It’s Foodie Friday at the Got Passport headquarters.
What’s on the menu? Mote Hinghar, of course.
It is a delicious fish soup made with lemon grass stalks, banana stalks and a lot of cooked small onions that melt in your mouth, eaten with somen like noodles. It is usually topped with thinly chopped cilantro, green onions, long string beans, hard-boiled eggs, a squeeze of lime to your taste, and chili powder (yes, you can have it without chili powder, but why would you do a thing like that?). This dish is also served with crunchy deep-fried squash (Boo Thee Kyaw) or deep-fried onions (Kyet Thewn Kyaw) or deep-fried batter bean/dhal (Pae Kyaw) .

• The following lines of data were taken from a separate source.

Computed values

rhombohedral SrCa8Sb6 (strontium calcium antimonide) (space group R-3), (10-10) slab, SrCa8Sb6-terminated, with SrCa8Sb6 beneath | r2SCAN+rVV10 | surface energy γ: 0.77 J/m^2
tetragonal BaPt4Si4 (barium platinum silicide) (space group I4/m), (100) slab, terminated by a half-occupied layer of Ba, with 2 Si beneath | r²SCAN | surface energy γ: 1.05 J/m^2
pyrite-type MnTe2 (100), Te-terminated, with Mn beneath | r2SCAN+rVV10 | surface energy γ: 0.43 J/m^2
La3AgSnS7 (space group P63), (11-20) surface, ending in La over S | r²SCAN | surface energy γ: 0.79 J/m^2
orthorhombic Ba2MnS3 (barium manganese sulfide) (space group Pnma), (101) slab, Mn-terminated, with 2 S beneath | r2SCAN+rVV10 | surface energy γ: 0.76 J/m^2
rhombohedral ordered Sn0.5Ge0.5Te (10-11) (space group R-3m), terminated by a half-occupied layer of Ge, with Te beneath | r2SCAN+rVV10 | surface energy γ: 0.38 J/m^2
orthorhombic ZrTa2C3 (zirconium tantalum carbide) (space group Immm), (010) slab, ZrTa2C3-terminated, with ZrTa2C3 beneath | r²SCAN | surface energy γ: 1.70 J/m^2
Sr2ZnSbN (space group P21/m), (100) surface, ending in N over 2 Sr | r2SCAN+rVV10 | surface energy γ: 0.74 J/m^2
CaBi2O6 (space group P-31m), (0001) surface, ending in half a plane of Ca over 3 O | r²SCAN | surface energy γ: 0.72 J/m^2
Ca3Mn2O7 (space group Cmc21), (100) surface, ending in O over Ca | r2SCAN+U | surface energy γ: 0.85 J/m^2
rhombohedral Ba2C6CaN6O6 (01-12) (space group R-3), terminated by O (out of BaO), with Ba (out of BaO) and C beneath | r²SCAN | surface energy γ: 0.66 J/m^2
cubic NSc (110), NSc-terminated, with NSc beneath | r²SCAN | surface energy γ: 2.98 J/m^2
monoclinic C5Hf6N (10-1) (space group C2/m), C5Hf6N-terminated, with C5Hf6N beneath | r²SCAN | surface energy γ: 1.80 J/m^2
tetragonal BaCe2ZnS5 (barium cerium zinc sulfide) (space group I4/mcm), (101) slab, terminated by a half-occupied layer of S, with S and Ce beneath | r²SCAN | surface energy γ: 0.70 J/m^2
rhombohedral intermetallic Rh2AuSn4 (10-11) (space group R-3m), Sn-terminated, with Sn and Rh beneath | r²SCAN | surface energy γ: 0.89 J/m^2
monoclinic NaGaCr2O8 (sodium gallium chromium oxide) (space group C2/m), (110) slab, terminated by a half-occupied layer of O, with Cr, a half-occupied layer of O and 2 O beneath | r²SCAN | surface energy γ: 0.58 J/m^2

Growing up in Burma, I used to eat this as breakfast. However, having lived in the US for 30 years, if invited and offered to me as a meal, I will devour it at any time of the day. It doesn’t have to be at breakfast only. You certainly don’t want to disappoint the host offering this delicious goodness.
Now that we live here in Chiang Mai, I can go to Friday Morning Market near the night bazaar for breakfast for 20b =67 cents. Or my friend at Hmwe Burmese restaurant would also cook it from time to time. When she does, she usually notify me of such great news. Pretty cool, eh?
Or I can buy a package from the Friday Morning Market and cook it myself. Maybe in the another post, I can tell you how to make it, like I normally do with other food posts. Today, I’m too lazy to do it so you’ll just have to wait.
NOTE: A few people have told me they don’t like this dish. That’s Okay and no offense, in this case, this post was not meant for you!
Ummm, one of my favorite Burmese dishes.
While you’re in Chiang Mai or in Burma, maybe you’ll give this dish a try.